I tried to carry as much of the heavy stuff as possible—tons of vegetable waste to the street for pickup, dozens of bags of mulch—because I worried a little about his health. I’d seen contraptions in the house—an over-breather for sleep apnea; the traction device he’d built to stretch his back: a gallon water jug hanging from a pulley screwed into the ceiling over a wing chair, with a noose for his neck.
I knew from John’s writing and then from his gardening that he had a temper. I didn’t want any heart attacks or injuries, mine included. One morning he’d been trying to translate medieval Vietnamese poems but was interrupted by phone calls and then by our appointed time for yard work. It was as hot as it gets in South Florida in the summer and humid enough for prickly heat to develop under your wet shirt. John got trapped in a patch of bamboo he was trying to remove, which was all wrapped in kudzu. In his rage he blindly waved a little chainsaw, like a smoky light saber, over and around his head, bringing stalks and vines crashing down on himself. (I flatter myself to think that if I’d been there to help remove the massive steel hurricane shutters I’d helped him install, his finger wouldn’t have been broken when the stripped bolt refused to come out. “A boxer’s break,” his doctor told him, so I can imagine what happened.)

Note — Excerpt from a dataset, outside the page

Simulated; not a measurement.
{"material": "amorphous Ca₀.₉Zn₀.₁O₁ on Si", "family": "amorphous insulators on silicon, germanium and other cubic channels", "design": {"channel": "Si", "host": "Ca", "guest": "Zn", "share": 0.1, "nitrogen": 0}, "what": "one cell of amorphous Ca₀.₉Zn₀.₁O₁", "formula": "Ca51Zn6O57", "method": "Quenched from the melt with the learned potential PET-MAD, which also gave the vibrations, and relaxed with its cell in r²SCAN (our DFT code). The gap with vibrations is from one snapshot, so its difference from the gap at rest is noisy. A gap is at Γ. It passes over one filled level for every 20 anions, and up to as many empty ones that are spread over fewer than ten atoms. The optical permittivity is from r²SCAN in VASP.", "check_against_measurements": {"summary": "This method failed its check, against internal photoemission from one group on 12 channels and photoemission from seven groups on silicon. Between channels, a change in the insulator's conduction edge over the channel's valence edge was 0.68 eV off (root mean square), where 0.5 was allowed and predicting no change gives 0.70. A change of insulator was 0.69 eV off for electrons, against 0.64, and 0.87 for holes, against 0.92. Without silica, both were about twice as far off as predicting no change. Against internal photoemission, the conduction edges of insulators other than silica lay 0.5 eV too low on silicon, on average, and 0.5 eV too high on germanium. Barriers for holes were 0.7 eV too high on average, and Al₂O₃'s and HfO₂'s on silicon 0.9 to 2.3 eV too high. Nine of the alloy channels weren't compared, SiGe among them. The channel's gap, which the barrier for electrons subtracts, is unchecked, as are the density, the permittivity and the bonds.", "properties": {}}, "caveats": ["By our own rule, a cell is partly crystallised if its cations' strongest Bragg peak is over half a perfect crystal's. Glassy ones have 0.15 to 0.4 of it, and some lie between.", "The hybrid's gaps of these glasses can miss those of real films by about 2 eV either way. Silica's is 9.9 eV against a measured 8.9 (Afanas'ev and Stesmans, 2000)."], "quench_ps": 14.1, "partly_crystallised": false, "gap_ev": {"r2scan": 3.016, "hse06": 3.983, "dielectric_dependent_pbe0": 5.1, "dielectric_dependent_pbe0_with_vibrations": 5.087}, "cations": {"Ca": {"anions_around": 5.275, "median_bond_angstrom": 2.348}, "Zn": {"anions_around": 3.833, "median_bond_angstrom": 1.978}}, "largest_force_left_ev_angstrom": 0.05, "structure_from_learned_potential": {"lattice_angstrom": [[12.089, 0.0, 0.0], [0.0, 12.089, 0.0], [0.0, 0.0, 12.089]], "sites_fractional": [["O", 0.2829, 0.0919, 0.847], ["Ca", 0.9623, 0.5346, 0.6602], ["O", 0.4899, 0.12, 0.4112], ["O", 0.2421, 0.9624, 0.4032], ["Ca", 0.0212, 0.204, 0.061], ["O", 0.9898, 0.9977, 0.3626], ["Ca", 0.1222, 0.6357, 0.4042], ["Ca", 0.134, 0.892, 0.9788], ["Ca", 0.3411, 0.7957, 0.3568], ["Ca", 0.4195, 0.4847, 0.7903], ["O", 0.9871, 0.8773, 0.1174], ["Ca", 0.3436, 0.072, 0.2978], ["O", 0.5179, 0.8529, 0.4947], ["Ca", 0.3916, 0.9472, 0.8079], ["O", 0.8071, 0.5327, 0.782], ["Ca", 0.6553, 0.2198, 0.3607], ["Ca", 0.0985, 0.0558, 0.4953], ["Ca", 0.2806, 0.1595, 0.0108], ["O", 0.8948, 0.3122, 0.9715], ["Ca", 0.7074, 0.5642, 0.9448], ["O", 0.8509, 0.477, 0.5244], ["O", 0.6474, 0.3057, 0.5446], ["Ca", 0.1226, 0.8033, 0.6522], ["Zn", 0.29, 0.5325, 0.585], ["O", 0.2921, 0.8797, 0.6643], ["Ca", 0.8586, 0.6621, 0.4594], ["Zn", 0.3066, 0.4047, 0.0242], ["O", 0.3309, 0.4561, 0.1797], ["Ca", 0.848, 0.9589, 0.2536], ["O", 0.1062, 0.6115, 0.0327], ["Zn", 0.9218, 0.9959, 0.0353], ["Ca", 0.1237, 0.925, 0.256], ["O", 0.7638, 0.0705, 0.3915], ["O", 0.5198, 0.3251, 0.7721], ["O", 0.1732, 0.3132, 0.0327], ["O", 0.0029, 0.3152, 0.2076], ["O", 0.4504, 0.9135, 0.2569], ["Ca", 0.4545, 0.2947, 0.215], ["Ca", 0.0053, 0.6941, 0.1603], ["O", 0.0251, 0.4895, 0.8312], ["Ca", 0.1843, 0.3535, 0.2353], ["Ca", 0.3698, 0.5195, 0.3507], ["Ca", 0.9068, 0.9024, 0.7988], ["O", 0.9416, 0.5993, 0.3051], ["Ca", 0.592, 0.975, 0.3596], ["Ca", 0.9246, 0.1762, 0.3202], ["Ca", 0.6592, 0.4466, 0.6925], ["O", 0.758, 0.7973, 0.542], ["O", 0.0235, 0.6746, 0.5579], ["Zn", 0.5881, 0.9327, 0.6232], ["O", 0.6927, 0.899, 0.1881], ["Ca", 0.3643, 0.2126, 0.7293], ["O", 0.0193, 0.0532, 0.9138], ["O", 0.6576, 0.4352, 0.0721], ["Ca", 0.4578, 0.2877, 0.4908], ["Ca", 0.1307, 0.0711, 0.7514], ["O", 0.792, 0.7649, 0.851], ["O", 0.5713, 0.5805, 0.8193], ["O", 0.8751, 0.1118, 0.1399], ["Ca", 0.7565, 0.7995, 0.0332], ["Ca", 0.5765, 0.7585, 0.2248], ["O", 0.6558, 0.1454, 0.8986], ["Ca", 0.486, 0.7257, 0.9105], ["Ca", 0.1914, 0.2996, 0.4936], ["O", 0.236, 0.0164, 0.1242], ["O", 0.6148, 0.1973, 0.1751], ["O", 0.2979, 0.2494, 0.335], ["Zn", 0.6271, 0.7227, 0.477], ["Ca", 0.3609, 0.0094, 0.5469], ["O", 0.5406, 0.8245, 0.7446], ["Ca", 0.6426, 0.0465, 0.0727], ["O", 0.006, 0.2421, 0.4739], ["Ca", 0.688, 0.7004, 0.7122], ["Ca", 0.3826, 0.9006, 0.0896], ["O", 0.1748, 0.7446, 0.2561], ["Ca", 0.7757, 0.2942, 0.1337], ["Ca", 0.2053, 0.6446, 0.8741], ["O", 0.8123, 0.284, 0.7364], ["O", 0.297, 0.7871, 0.97], ["Ca", 0.84, 0.293, 0.556], ["O", 0.4191, 0.6631, 0.2371], ["Ca", 0.8412, 0.9652, 0.5343], ["Ca", 0.6347, 0.1828, 0.7024], ["O", 0.6005, 0.6842, 0.0541], ["Ca", 0.4972, 0.5341, 0.1078], ["O", 0.5137, 0.9307, 0.9687], ["Ca", 0.6652, 0.4721, 0.4356], ["O", 0.3592, 0.5431, 0.9615], ["O", 0.0619, 0.7885, 0.8335], ["O", 0.3031, 0.6148, 0.7202], ["O", 0.5131, 0.3985, 0.3558], ["Ca", 0.6463, 0.9585, 0.8419], ["O", 0.4839, 0.065, 0.6823], ["O", 0.0108, 0.9667, 0.6427], ["Ca", 0.4137, 0.7368, 0.6241], ["O", 0.4128, 0.2821, 0.0314], ["O", 0.6857, 0.6468, 0.3413], ["O", 0.1571, 0.4567, 0.3924], ["O", 0.7261, 0.0081, 0.6767], ["Ca", 0.0385, 0.4426, 0.0112], ["O", 0.2325, 0.145, 0.6053], ["O", 0.5982, 0.5944, 0.573], ["Ca", 0.9624, 0.4214, 0.3652], ["O", 0.7948, 0.971, 0.9483], ["O", 0.7854, 0.3549, 0.3141], ["Ca", 0.2685, 0.6434, 0.1221], ["O", 0.3054, 0.6494, 0.4786], ["Ca", 0.574, 0.2967, 0.9535], ["O", 0.3287, 0.383, 0.6015], ["Ca", 0.8353, 0.1583, 0.8753], ["Zn", 0.8832, 0.3951, 0.8315], ["Ca", 0.7771, 0.5498, 0.2091], ["Ca", 0.9404, 0.653, 0.8928], ["O", 0.8524, 0.6322, 0.0599]]}, "structure_after_r2scan": {"lattice_angstrom": [[12.027, 0.069, 0.086], [0.069, 11.973, 0.062], [0.086, 0.062, 12.188]], "sites_fractional": [["O", 0.2857, 0.0963, 0.8457], ["Ca", 0.9663, 0.5255, 0.6565], ["O", 0.4868, 0.1218, 0.4098], ["O", 0.2417, 0.9614, 0.4023], ["Ca", 0.0228, 0.2038, 0.0599], ["O", 0.9887, 0.9963, 0.3649], ["Ca", 0.1192, 0.6384, 0.4038], ["Ca", 0.1331, 0.8916, 0.9802], ["Ca", 0.3402, 0.7965, 0.3554], ["Ca", 0.422, 0.4889, 0.7899], ["O", 0.9869, 0.8747, 0.1187], ["Ca", 0.3416, 0.0726, 0.2963], ["O", 0.5142, 0.8572, 0.4958], ["Ca", 0.3963, 0.9509, 0.8087], ["O", 0.8105, 0.5367, 0.7793], ["Ca", 0.6546, 0.222, 0.3626], ["Ca", 0.0979, 0.0546, 0.4949], ["Ca", 0.2806, 0.1606, 0.0084], ["O", 0.8936, 0.3101, 0.9706], ["Ca", 0.7096, 0.5617, 0.9464], ["O", 0.8485, 0.4755, 0.5248], ["O", 0.6465, 0.3051, 0.5452], ["Ca", 0.1227, 0.7975, 0.6523], ["Zn", 0.2893, 0.5355, 0.5865], ["O", 0.2857, 0.8887, 0.6715], ["Ca", 0.8552, 0.6614, 0.461], ["Zn", 0.3086, 0.4054, 0.0252], ["O", 0.3318, 0.4569, 0.1794], ["Ca", 0.8473, 0.9589, 0.2562], ["O", 0.1105, 0.6092, 0.0339], ["Zn", 0.9227, 0.9967, 0.0368], ["Ca", 0.122, 0.9257, 0.2553], ["O", 0.7628, 0.0707, 0.393], ["O", 0.5171, 0.3261, 0.771], ["O", 0.1732, 0.3165, 0.0331], ["O", 0.0007, 0.3192, 0.2042], ["O", 0.4517, 0.9152, 0.2545], ["Ca", 0.4549, 0.2924, 0.218], ["Ca", 0.0065, 0.6915, 0.1596], ["O", 0.027, 0.4873, 0.8306], ["Ca", 0.1828, 0.3555, 0.2325], ["Ca", 0.365, 0.5189, 0.3501], ["Ca", 0.9104, 0.9061, 0.7996], ["O", 0.9403, 0.6017, 0.3069], ["Ca", 0.5911, 0.9773, 0.358], ["Ca", 0.9252, 0.1766, 0.3192], ["Ca", 0.6636, 0.4459, 0.6925], ["O", 0.7532, 0.7989, 0.5415], ["O", 0.0207, 0.6716, 0.5593], ["Zn", 0.59, 0.9355, 0.6235], ["O", 0.6953, 0.8975, 0.1876], ["Ca", 0.3601, 0.2169, 0.7255], ["O", 0.0205, 0.0492, 0.9116], ["O", 0.6558, 0.431, 0.0708], ["Ca", 0.458, 0.2875, 0.4941], ["Ca", 0.1425, 0.0539, 0.7463], ["O", 0.7886, 0.7693, 0.8518], ["O", 0.575, 0.5794, 0.8214], ["O", 0.8795, 0.1118, 0.1434], ["Ca", 0.7617, 0.7978, 0.0361], ["Ca", 0.5772, 0.7586, 0.2245], ["O", 0.6548, 0.1447, 0.8978], ["Ca", 0.4884, 0.7252, 0.9133], ["Ca", 0.1897, 0.3002, 0.4911], ["O", 0.2338, 0.0171, 0.123], ["O", 0.616, 0.1917, 0.1804], ["O", 0.2928, 0.2493, 0.3334], ["Zn", 0.6229, 0.7248, 0.4782], ["Ca", 0.362, 0.0108, 0.5446], ["O", 0.5398, 0.8252, 0.7441], ["Ca", 0.6406, 0.0442, 0.0714], ["O", 0.0054, 0.2434, 0.4707], ["Ca", 0.6894, 0.6995, 0.7129], ["Ca", 0.3827, 0.9004, 0.0895], ["O", 0.1747, 0.7446, 0.2549], ["Ca", 0.7737, 0.2916, 0.1337], ["Ca", 0.207, 0.646, 0.877], ["O", 0.8105, 0.288, 0.7357], ["O", 0.2983, 0.7873, 0.9717], ["Ca", 0.8383, 0.2893, 0.5553], ["O", 0.4193, 0.6638, 0.2368], ["Ca", 0.8425, 0.9641, 0.5345], ["Ca", 0.6334, 0.1824, 0.7044], ["O", 0.6047, 0.683, 0.0559], ["Ca", 0.4997, 0.5335, 0.1105], ["O", 0.5149, 0.9288, 0.9679], ["Ca", 0.6612, 0.473, 0.4371], ["O", 0.3644, 0.5444, 0.9618], ["O", 0.0634, 0.7884, 0.8338], ["O", 0.3017, 0.6187, 0.7195], ["O", 0.5116, 0.3979, 0.3569], ["Ca", 0.6527, 0.9514, 0.8431], ["O", 0.4838, 0.0681, 0.6773], ["O", 0.0114, 0.9622, 0.6408], ["Ca", 0.4125, 0.7416, 0.6252], ["O", 0.4139, 0.2784, 0.0368], ["O", 0.684, 0.6475, 0.3432], ["O", 0.1552, 0.4586, 0.3885], ["O", 0.7298, 0.0084, 0.6796], ["Ca", 0.0333, 0.4447, 0.014], ["O", 0.232, 0.1445, 0.6022], ["O", 0.5955, 0.5953, 0.5757], ["Ca", 0.9611, 0.4216, 0.3644], ["O", 0.7955, 0.9722, 0.9524], ["O", 0.7836, 0.3583, 0.3127], ["Ca", 0.2703, 0.6437, 0.1218], ["O", 0.3024, 0.6529, 0.4794], ["Ca", 0.5711, 0.2978, 0.9499], ["O", 0.3246, 0.3835, 0.5999], ["Ca", 0.8355, 0.1583, 0.8729], ["Zn", 0.8859, 0.3948, 0.8316], ["Ca", 0.7785, 0.5476, 0.2112], ["Ca", 0.9394, 0.6525, 0.8863], ["O", 0.8579, 0.6243, 0.0571]]}, "run_times": ["r²SCAN and HSE06 on the channel's crystal in our DFT code (8 atoms): 26 s on 16 vCPUs (Intel Xeon).", "melt, quench and vibrations of the glass with PET-MAD, 6 runs (114 atoms): 795 to 2,146 s each on 4 vCPUs (AMD EPYC, Intel Xeon).", "r²SCAN relaxation of the glass in our DFT code, 6 runs (114 atoms): 209 to 789 s each on 16 vCPUs (AMD EPYC, Intel Xeon).", "levels of the glass in our DFT code, once with HSE06 and twice with dielectric-dependent PBE0, 6 runs (114 atoms): 327 to 732 s each on 16 vCPUs (AMD EPYC, Intel Xeon).", "melt and quench of the insulator on the channel with PET-MAD, 10 runs (230 atoms): 686 to 2,112 s each on 16 vCPUs (AMD EPYC, Intel Xeon).", "r²SCAN relaxation of the stack in our DFT code, 10 runs (230 atoms): 147 to 583 s each on 16 vCPUs (AMD EPYC, Intel Xeon)."]}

We took breaks for iced tea or water under the banyan tree out back. I had questions I wanted to ask John. He’d written that many of his colleagues at another university had thought he should get off the “Vietnam stuff.” I’d been around our English department long enough to figure that most there would think similarly. He wrote in his memoir that, after Vietnam, those friends now gone “became more real and dear to me than anyone I could meet as I now re-endeavored as an academic.” There was something in the best literature that was also like loneliness, and I didn’t ask. One doesn’t question former teachers too closely, for what final lesson might be taught.
I’d been working for him a year before he raised himself off his lawn chair, looked me in the eyes, and farted loudly. I knew then everything would work out. Often he read stories I’d written and encouraged me by saying that all I needed to finish them were endings. He or Lonnie, his wife, always made us lunch, sushi or sandwiches, with cold beer. John had to find a beach towel to protect the dining chair from my sweat; now that I was back in shape, it poured out so copiously that it was still just water and had no smell. As I left each afternoon, John often gave me more money than we’d agreed on, or insisted I take a large bill because it was all he had. When I tried to give him change the next time, he denied he’d overpaid.
Later he said he hated caring for that garden but that it was good we did all that work, because it brought a better price for the house. I didn’t hate it. (Okay, I hated pulling spider grass from the driveway, since I could never get all the roots, and it grew back immediately.) I looked forward to the labor and direct contact with nature. Both took my mind off my problems, and I left happily sunburned and abraded, with blisters, grass cuts, irritated skin, thorns embedded in my fingers, sore muscles, and an aching back. I thought, as I showered and put on dry clothes, that William Carlos Williams’s “no ideas but in things” could be extended to mean, “No sanity but in the physical world.”